Thursday, June 30, 2011

Regarding Betrayal (a requested repost )






I have a dear friend who emailed me a few days ago, saying, "Barb, I need a favor. I shared with you that my marriage was in serious trouble, had been for years. And because of the lack of communication and how tall the walls between my wife and I were, I strayed. I didn't mean too. It was, at first, a genuine mistake, one I regretted so much I determined in my heart to work hard at my marriage, especially since we have the four children. But my efforts didn't work. My wife still loves me, doesn't want a divorce, but I do. I care for her but am now in love with this other woman. My favor? I need some advice. Do I stay, miserable as the situation is, for the sake of the children, or do I leave?  Please get back to me ASAP.

I sent an instant message to my friend, asking "Do you wish for  me to tell you what you want to hear, or to be honest?
He wrote back "  Hard as it may be to hear, I wish you to be honest. I trust you."

My Reply:
 
Dear,
First, let me tell you how sorry I am that things have gotten so off the track for the two of you. I've known you both for many years, know you both to be decent, caring, loving people. But things happen. The ones we love are imperfect, make mistakes,.just as everybody else does. Sometimes those mistakes are so small they wouldn't make a ripple in a pond. But other times, mistakes made can be very harmful, spilling hurt upon not jut the one who made the mistake, but to all who love and care for that person.

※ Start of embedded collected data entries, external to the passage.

Compound & Space group & System & experimental value & Method & Remark & Result \\
\hline
rhombohedral Ag$_{2}$AuIn$_{6}$Ni$_{3}$ & R$\bar{3}$, #148 & - & - & r2SCAN meta-GGA & - & formation energy from the elements -0.09 eV atom⁻¹ \\
trigonal AsB$_{6}$P$_{2}$Sb$_{3}$ & P3m1, #156 & - & - & DFT (PBEsol) & without LO-TO splitting & maximum zone-center phonon frequency (no LO-TO splitting) 748 cm-1 \\
rhombohedral COTi$_{2}$ & R3m, #160 & - & - & HSE06 hybrid DFT & - & volume per atom 9.9 Å^3/atom \\
Al2In2GaN5 & R-3m & - & - & r2SCAN meta-GGA & - & volume per atom 10.2 Å^3/atom \\
Ag2RhO2F & P-3m1 & - & - & HSE06 hybrid DFT & - & formation energy from the elements -0.71 eV atom⁻¹ \\
ScZr3Ge2 & P-4m2 & - & - & MACE-MPA-0 (machine-learned potential) & - & minimum optical phonon frequency ω$_{min}$ at the Γ point (imaginary modes negative) 91.09 cm-1 \\
orthorhombic AlGa$_{2}$N$_{4}$Sc & Cmmm, #65 & under biaxial strain of +3% in the (010) plane, other dimensions fixed & - & PET-MAD-S 1.6 (machine-learned potential) & - & elastic strain energy 27.02 meV per atom; half-trace of the in-plane stress tensor (compression negative) 13.88 GPa \\
orthorhombic AuCl$_{3}$Rb$_{4}$ & Cmmm, #65 & in the unit cell of Rb$_{4}$AuBr$_{3}$ & - & r2SCAN0 & - & theoretical band gap E$_{g}$ 4.83 eV \\
rhombohedral Al$_{3}$As$_{6}$PSb$_{4}$ & R3m, #160 & - & - & r2SCAN meta-GGA & - & volume per atom 30.3 Å^3/atom \\
CuPt-ordered AsGa$_{2}$Sb & - & -1.5% (0001) biaxial strain & - & r2SCAN meta-GGA & - & lattice strain Δd/d$_{0}$ of the (0001) planes 0.668 % \\
rhombohedral CrMn$_{3}$Mo$_{2}$ & R$\bar{3}$m, #166 & +1% (0001) biaxial strain & - & r2SCAN+rVV10 & - & N(E) within ~0.2 eV of E$_{F}$ 1.346 states/eV per atom; elastic strain energy 3.382 meV per atom; half-trace of the in-plane stress tensor (compression negative) 4.370 GPa \\
TlLiZn3O4 & Cm & on the lattice of TlLiCd3O4 & - & r2SCAN meta-GGA & without LO-TO splitting & maximum zone-center phonon frequency (no LO-TO splitting) 490 cm-1 \\
monoclinic Ge$_{3}$Sn & C2/m, #12 & - & - & r2SCAN meta-GGA & - & volume per atom 25.8 Å^3/atom \\
cubic monocalcium silicate perovskite & Pm$\bar{3}$m, #221 & +1.5% (110) biaxial strain & - & HSE06 hybrid DFT & without LO-TO splitting & maximum zone-center phonon frequency (no LO-TO splitting) 729 cm-1 \\
monoclinic BrCl$_{2}$NbO & C2/m, #12 & at 4 GPa & - & HSE06+D3(BJ) & - & theoretical smallest direct gap 3.093 eV \\
tetragonal Au$_{2}$RhSc & P4/mmm, #123 & - & - & SCAN & - & theoretical band gap E$_{g}$ 0.00 eV \\
monoclinic Fe$_{2}$Mn$_{3}$Ni & C2/m, #12 & - & - & SOGGA11 & not the ground state; doubtful & magnetic moment per atom 0.24 μB/atom \\
monoclinic AsBa$_{2}$ISe$_{2}$Sr$_{2}$ & P2/m, #10 & - & - & PET-OMat-S+D3(BJ) (machine-learned potential) & - & bulk modulus B 35 GPa \\
RbRaF6 & Pm-3 & - & - & DFT (PBEsol) & - & minimum optical phonon frequency ω$_{min}$ at the Γ point (imaginary modes negative) 67.35 cm-1 \\
orthorhombic CN & Pnnm, #58 & - & CN (Pbca): refractive index = 1.462 (film, at 670 nm, 100 K, two-laser interferometry) & DFT-LDA & - & minimum optical phonon frequency ω$_{min}$ at the Γ point (imaginary modes negative) 289.2 cm-1; mean electronic dielectric constant ε$_{∞}$ 5.205; orientationally averaged refractive index in the long-wavelength limit 2.281 \\
lime (CaO) & - & - & static permittivity = 11.8 (ceramic, at 1 MHz) & r2SCAN meta-GGA & - & static ε$_{r}$ 14.0 \\
rhombohedral As$_{2}$GaIn$_{4}$P$_{3}$ & R3m, #160 & -1.5% uniaxial strain parallel to [11$\bar{2}$0] & - & GFN1-xTB (tight binding) & - & elastic strain energy 1.090 meV per atom; uniaxial stress (+ tensile, − compressive) -0.927 GPa \\
trigonal MoSSe$_{3}$Ti & P3m1, #156 & +0.8% (0001) biaxial strain & - & PBEsol+DMFT & - & largest long-lived d-shell local moment in the paramagnetic state 0.061 μ_B; instantaneous d-shell moment (maximum over sites) 1.768 μ_B; quasiparticle mass enhancement 1.111 \\
VTa & P4/nmm & on the lattice of VW & - & DFT-LDA & - & theoretical band gap E$_{g}$ 0.00 eV \\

    I am no authority on this kind of situation, but have experienced betrayal twice, so DO know a great deal about how it touches everybody, especially the children. Do I think you ought to stay, miserable as you are, or leave? That question is one you have to answer yourself. But the advice I will give you, is advice, that I truly believe if you follow, will make it easier for you, and for your wife.
  Ending a marriage is a sad, painful thing, especially if your spouse still loves you and wants you to stay. Life offers no easy answers, my friend. When something this serious comes up,  you must  address it head on.  I have been betrayed twice, as you well know. You know too, that because I turned to the Lord for help, this marriage has been saved. We've been together for almost 37 years now, and never been happier. I have reminded you of this because I don't want you to forget, that should you choose too, and truly want to make your marriage work, God would bless you and help you do that. If both parties want it to work and God is in the middle, it will work.
    
Now, regarding what you should do. You ask if you should go or stay, for the sake of the children. The best way to make good decisions on anything, my friend, is by asking ourselves the most difficult questions, the most painful, but honest questions we can think of like:
1- If I leave my wife, will I be able to handle the guilt I'm going to feel?
2- If I leave my wife will I be able to live with the damage it is going to do to our children?
3-  Will I be able to endure my children pulling away from me, being angry at me, thinking I don't love them anymore?
4- Will I be able to handle the many  questions my children are going to throw at me?
3- If I leave my wife, can I handle what this will do to her since she has always treated me so well, treated me with such respect, always looked up to me, been my best friend?
4- Have I taken the time to think about the history of our marriage, of all that my wife and I have been through together?
5- Have I taken time to consider the many times she has forgiven me so quickly, been merciful when I didn't deserve it?"
6- Have I considered how little I know about the woman  I now claim to love? Unlike my wife, I don't know how she'd treat me if I were really sick, really stressing out, lost my good paying job. I don't know  how she will be about me seeing my children, me still having contact with my now present wife.
 
The above questions are but a few you need to ask yourself. I'm sure, if you take time to do it,  you can think of many more. The more questions you come up with (honest, painful ones), the  more sure you can be that your decision will be the right one.
    My dear friend, I suggest that when  you have  time,  and can be alone, imagine yourself without your wife. Imagine (really imagine), how it would be without her, to not hear her laugh, to not see her smile, to not share meals with her, not  to have her as your best friend any more. Imagine how you would feel if something happened to her, how you'd feel not being able to talk to her about what hurts you, like you once did. You two were very close once. I know that people have told you "well things change. People fall out of love sometimes."
  True as that may be, I believe it is also true that love between two people does not always die. It just gets buried when  people forget what brought them together in the first place; gets buried beneath health problems, financial problems, in-law problems, priorities in the wrong place, problems with the kids, etc.
  
 I would like to point out something to you, left it till the last, hoping you will not easily forget it. You asked should you stay, miserable as you are for the sake of the children. How, dear one, does staying, under those conditions bless your children? What do you think the tension, angry words, shouting, threats, demands, broken promises, will do to them? Trust me, it will touch them, but not in a good way. Having come from a very horrific childhood, I know first hand what it does to children. A child might have both parents in the home, but if there is no security there, no safety, no open affection, nobody taking time to fill their needs, the child, in every sense of the word, is alone.
  Whatever you decide to do, know I am in your corner always, your wife's too. Pray first, my friend, before doing anything else. God is so much wiser than we are.